> ASSIGNMENT: All lines up to and including the one that contains "Zr₂SrN₃; P3̄m1, #164;" are to be transcribed exactly, starting from the first line of the records.

[Collected data]
Computed values

crystal; symmetry; case; functional; result
CaNi2As2; I4/mmm; wavelength: 520, thickness: 10; r2SCAN; "lowest of the three principal plasma energies 4.35 eV; photon-energy span of the optically clear window above the lowest-lying plasmon mode 0.00 eV; reflectance at 520 nm 52 %; LSPR quality factor −ε′/ε″ (λ = 520 nm) 0.21; L* colour parameter 76; redness (a*) -8"
Pd6Zn2SiP; P4mm; wavelength: 532, thickness: 10; PBEsol; "lowest of the three principal plasma energies 4.90 eV; reflectance at 532 nm 53 %; LSPR quality factor −ε′/ε″ (λ = 532 nm) 0.31; L* colour parameter 79; redness (a*) 1; color coordinate b* 12"
TlPbTe2Cl2; Cmcm; -; r2SCAN+rVV10; "lowest of the three principal plasma energies 0.03 eV; flat-surface absorptance averaged over the solar spectrum 46 %; LSPR quality factor −ε′/ε″ (λ = 1550 nm) 3.42; reflectance at 1550 nm 70 %; polarization contrast in reflectance at 1550 nm 73 points"
Cs2Ag3BH4; P3; -; r2SCAN+rVV10; "lowest of the three principal plasma energies 0.25 eV; flat-surface absorptance averaged over the solar spectrum 44 %; LSPR quality factor −ε′/ε″ (λ = 633 nm) 1.38; reflectance at 633 nm 58 %; daylight transmittance at a film thickness of 10 nm 90 %; polarization contrast in reflectance at 633 nm 71 points"
In3Nb2MoS6; P-62m; wavelength: 633, thickness: 10; r2SCAN; "lowest of the three principal plasma energies 1.04 eV; intermediate-to-maximum principal plasma frequency ratio 1; reflectance at 633 nm 39 %; LSPR quality factor −ε′/ε″ (λ = 633 nm) 0.00; L* colour parameter 69; redness (a*) -1"
Zr₂SrN₃; P3̄m1, #164; -; r2SCAN+rVV10; "lowest of the three principal plasma energies 3.44 eV; flat-surface absorptance averaged over the solar spectrum 53 %; LSPR quality factor −ε′/ε″ (λ = 633 nm) 0.00; reflectance at 633 nm 13 %; daylight transmittance at a film thickness of 10 nm 86 %; polarization contrast in reflectance at 633 nm 18 points"
AlThSiC₂; P3m1, #156; wavelength: 633, thickness: 10; r2SCAN; "lowest of the three principal plasma energies 3.68 eV; reflectance at 633 nm 51 %; LSPR quality factor −ε′/ε″ (λ = 633 nm) 0.00; L* colour parameter 79; redness (a*) -5; color coordinate b* 5"
HgSr₂Na₂; I4/mmm, #139; wavelength: 633, thickness: 10; PBEsol; "lowest of the three principal plasma energies 3.25 eV; intermediate-to-maximum principal plasma frequency ratio 0.85; reflectance at 633 nm 77 %; LSPR quality factor −ε′/ε″ (λ = 633 nm) 2.10; L* colour parameter 87; redness (a*) 3"
Zn₂AuNa; Fm3̄m, #225; -; r2SCAN; "lowest of the three principal plasma energies 8.14 eV; flat-surface absorptance averaged over the solar spectrum 20 %; LSPR quality factor −ε′/ε″ (λ = 633 nm) 1.14; reflectance at 633 nm 74 %; daylight transmittance at a film thickness of 10 nm 26 %"
Pd₂Rb₃H₅; Immm, #71; -; r2SCAN+rVV10; "lowest of the three principal plasma energies 1.41 eV; flat-surface absorptance averaged over the solar spectrum 66 %; LSPR quality factor −ε′/ε″ (λ = 1064 nm) 1.37; reflectance at 1064 nm 46 %; daylight transmittance at a film thickness of 10 nm 82 %; polarization contrast in reflectance at 1064 nm 84 points"
MoTa₂SnS₆; P6̄m2, #187; wavelength: 633, thickness: 10; r2SCAN; "lowest of the three principal plasma energies 0.57 eV; photon-energy span of the optically clear window above the lowest-lying plasmon mode 0.00 eV; reflectance at 633 nm 29 %; LSPR quality factor −ε′/ε″ (λ = 633 nm) 0.00; L* colour parameter 63; redness (a*) 1"
Ga₃Na₂N₃; P3m1, #156; -; r2SCAN; "lowest of the three principal plasma energies 0.04 eV; flat-surface absorptance averaged over the solar spectrum 56 %; LSPR quality factor −ε′/ε″ (λ = 633 nm) 0.09; reflectance at 633 nm 28 %; daylight transmittance at a film thickness of 10 nm 82 %; polarization contrast in reflectance at 633 nm 30 points"
Ru₂YSiC; Cmcm, #63; wavelength: 633, thickness: 10; PBEsol; "lowest of the three principal plasma energies 2.79 eV; intermediate-to-maximum principal plasma frequency ratio 0.82; reflectance at 633 nm 49 %; LSPR quality factor −ε′/ε″ (λ = 633 nm) 0.00; L* colour parameter 76; redness (a*) -1"
Li19Nb3Rh2Te5; P4mm; wavelength: 633, thickness: 10; r2SCAN; "lowest of the three principal plasma energies 0.00 eV; intermediate-to-maximum principal plasma frequency ratio 1; reflectance at 633 nm 31 %; LSPR quality factor −ε′/ε″ (λ = 633 nm) 0.01; L* colour parameter 58; redness (a*) 5"
BeNaAs₂; P4/nmm, #129; -; r2SCAN+rVV10; "lowest of the three principal plasma energies 0.25 eV; flat-surface absorptance averaged over the solar spectrum 37 %; LSPR quality factor −ε′/ε″ (λ = 633 nm) 1.56; reflectance at 633 nm 63 %; daylight transmittance at a film thickness of 10 nm 62 %; polarization contrast in reflectance at 633 nm 60 points"
cubic perovskite NbSrO₃; -; wavelength: 633, thickness: 10; PBE; "lowest of the three principal plasma energies 4.71 eV; photon-energy span of the optically clear window above the lowest-lying plasmon mode 0.52 eV; reflectance at 633 nm 71 %; LSPR quality factor −ε′/ε″ (λ = 633 nm) 2.83; L* colour parameter 44; redness (a*) 69"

Calculated properties

Task: estimate the HSE06 result for cubic RhCu$_{7}$ in Fm-3m, cubic.
Answer: V/N 12 Å³ per atom

Task: estimate the PBEsol result for trigonal Ti$_{5}$MoC$_{3}$N$_{3}$ in P3m1, trigonal.
Answer: V/N 10 Å³ per atom

Q: What does PBEsol give for hexagonal TaN in P-62m, hexagonal (-1.6% equibiaxial strain in (0001))?
A: The V/N is 11 Å³ per atom.
When unstrained TaN (P-62m) is measured, the volume is 11.34 Å³/atom (diffraction).

Q: What does HSE06 give for Pb4Se3Te in C2/m?
A: The V/N is 31 Å³ per atom.

Q: What does HSE06 give for orthorhombic TiIrRhPt in Pmmm, orthorhombic (+3% uniaxial strain parallel to [100])?
A: The V/N is 14 Å³ per atom.

Task: estimate the HSE06 result for cubic Co$_{3}$PtN in Pm-3m, cubic.
Answer: V/N 11 Å³ per atom

Q: What does PBEsol give for cubic AlVO$_{4}$ in F-43m, cubic (under 6 GPa pressure)?
A: The V/N is 20 Å³ per atom.

Q: What does LDA give for orthorhombic Sc$_{4}$Se$_{3}$SCl$_{4}$ in Fmm2, orthorhombic (+1% equibiaxial strain in (001))?
A: The V/N is 23 Å³ per atom.

Q: What does HSE06 give for orthorhombic TiMoN in Imma, orthorhombic?
A: The V/N is 12 Å³ per atom.

Task: estimate the optB86b-vdW result for L12 Ni$_{3}$Si.
Answer: V/N 11 Å³ per atom

Q: What does HSE12s give for orthorhombic La$_{2}$InGa$_{3}$Al$_{4}$ in Amm2, orthorhombic?
A: The V/N is 21 Å³ per atom.

Q: What does HSE06 give for cubic Mg$_{2}$Y in Fd-3m, cubic?
A: The V/N is 26 Å³ per atom.
Measurements on Mg2Y (P63/mmc) find a volume of 25.65 Å³/atom (diffraction).

Task: estimate the r²SCAN result for MoIr2Ga in P4/mmm.
Answer: V/N 14 Å³ per atom

Q: What does HSE06+D3(BJ) give for hexagonal Sb$_{2}$Te in P-3m1, trigonal (+1% equibiaxial strain in (0001))?
A: The V/N is 30 Å³ per atom.

Task: estimate the SevenNet-l3i5 (machine-learned potential) result for orthorhombic NbCo$_{5}$ in Cmmm, orthorhombic.
Answer: V/N 12 Å³ per atom

Task: estimate the PBEsol result for orthorhombic Nb$_{11}$Ni in Immm, orthorhombic.
Answer: V/N 17 Å³ per atom

Task: estimate the rVV10 result for monoclinic ZrTiMo$_{2}$S$_{8}$ in Cm, monoclinic.
Answer: V/N 20 Å³ per atom

Task: estimate the PBEsol result for monoclinic Rb$_{2}$SrPb$_{2}$Se$_{4}$ in C2/m, monoclinic.
Answer: V/N 34 Å³ per atom

Task: estimate the r2SCAN+D3(BJ) result for trigonal Cs$_{6}$OSe$_{2}$ in P-3m1, trigonal.
Answer: V/N 38 Å³ per atom

Task: estimate the PET-OMat-S (machine-learned potential) result for In3AlAs4 in I-42m.
Answer: V/N 28 Å³ per atom

Q: What does PBEsol give for SnHgS2 in R3m?
A: The V/N is 25 Å³ per atom.

Q: What does HSEsol give for RuNiCuAl3 in Amm2?
A: The V/N is 13 Å³ per atom.

Q: What does HSE06+D3(BJ) give for trigonal ZrTiSnS$_{6}$ in P3m1, trigonal (-1% uniaxial strain parallel to [11-20])?
A: The V/N is 20 Å³ per atom.

Task: estimate the HSE06 result for monoclinic K$_{2}$Li$_{3}$I$_{5}$ in C2/m, monoclinic.
Answer: V/N 35 Å³ per atom

Q: What does PBEsol+U give for monoclinic BaAg$_{2}$TiF$_{8}$ in P2/m, monoclinic?
A: The V/N is 15 Å³ per atom.

Q: What does PBEsol give for cubic perovskite BaNbO3 in Pm-3m?
A: The V/N is 14 Å³ per atom.
In experiments on BaNbO3 (Pm-3m), the volume is 13.18 Å³/atom (diffraction).

Q: What does MACE-MPA-0 (machine-learned potential) give for orthorhombic LaYMn$_{2}$Co$_{2}$Sb$_{4}$ in C222, orthorhombic (remark: doubtful: it relaxed to a cell whose proportions differ from the given one's by over 8%)?
A: The V/N is 21 Å³ per atom.

Q: What does LDA give for HgZnSn2Bi4 in I-4?
A: The V/N is 35 Å³ per atom.

Task: estimate the MACE-MPA-0 (machine-learned potential) result for CuGeP2 in I-42d.
Answer: V/N 19 Å³ per atom

Q: What does SevenNet-0 (machine-learned potential) give for hexagonal Y$_{3}$CoAl$_{3}$Si$_{2}$ in P-62m, hexagonal?
A: The V/N is 19 Å³ per atom.

Q: What does rMS-RPBEl give for zinc-blende BeTe?
A: The V/N is 23 Å³ per atom.

Task: estimate the MACE-MPA-0 (machine-learned potential) result for orthorhombic SrCu$_{3}$O$_{4}$ in Cmmm, orthorhombic (-1.5% uniaxial strain parallel to [010]).
Answer: V/N 14 Å³ per atom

> SOLUTION TO THE PROBLEM:
Computed values

crystal; symmetry; case; functional; result
CaNi2As2; I4/mmm; wavelength: 520, thickness: 10; r2SCAN; "lowest of the three principal plasma energies 4.35 eV; photon-energy span of the optically clear window above the lowest-lying plasmon mode 0.00 eV; reflectance at 520 nm 52 %; LSPR quality factor −ε′/ε″ (λ = 520 nm) 0.21; L* colour parameter 76; redness (a*) -8"
Pd6Zn2SiP; P4mm; wavelength: 532, thickness: 10; PBEsol; "lowest of the three principal plasma energies 4.90 eV; reflectance at 532 nm 53 %; LSPR quality factor −ε′/ε″ (λ = 532 nm) 0.31; L* colour parameter 79; redness (a*) 1; color coordinate b* 12"
TlPbTe2Cl2; Cmcm; -; r2SCAN+rVV10; "lowest of the three principal plasma energies 0.03 eV; flat-surface absorptance averaged over the solar spectrum 46 %; LSPR quality factor −ε′/ε″ (λ = 1550 nm) 3.42; reflectance at 1550 nm 70 %; polarization contrast in reflectance at 1550 nm 73 points"
Cs2Ag3BH4; P3; -; r2SCAN+rVV10; "lowest of the three principal plasma energies 0.25 eV; flat-surface absorptance averaged over the solar spectrum 44 %; LSPR quality factor −ε′/ε″ (λ = 633 nm) 1.38; reflectance at 633 nm 58 %; daylight transmittance at a film thickness of 10 nm 90 %; polarization contrast in reflectance at 633 nm 71 points"
In3Nb2MoS6; P-62m; wavelength: 633, thickness: 10; r2SCAN; "lowest of the three principal plasma energies 1.04 eV; intermediate-to-maximum principal plasma frequency ratio 1; reflectance at 633 nm 39 %; LSPR quality factor −ε′/ε″ (λ = 633 nm) 0.00; L* colour parameter 69; redness (a*) -1"
Zr₂SrN₃; P3̄m1, #164; -; r2SCAN+rVV10; "lowest of the three principal plasma energies 3.44 eV; flat-surface absorptance averaged over the solar spectrum 53 %; LSPR quality factor −ε′/ε″ (λ = 633 nm) 0.00; reflectance at 633 nm 13 %; daylight transmittance at a film thickness of 10 nm 86 %; polarization contrast in reflectance at 633 nm 18 points"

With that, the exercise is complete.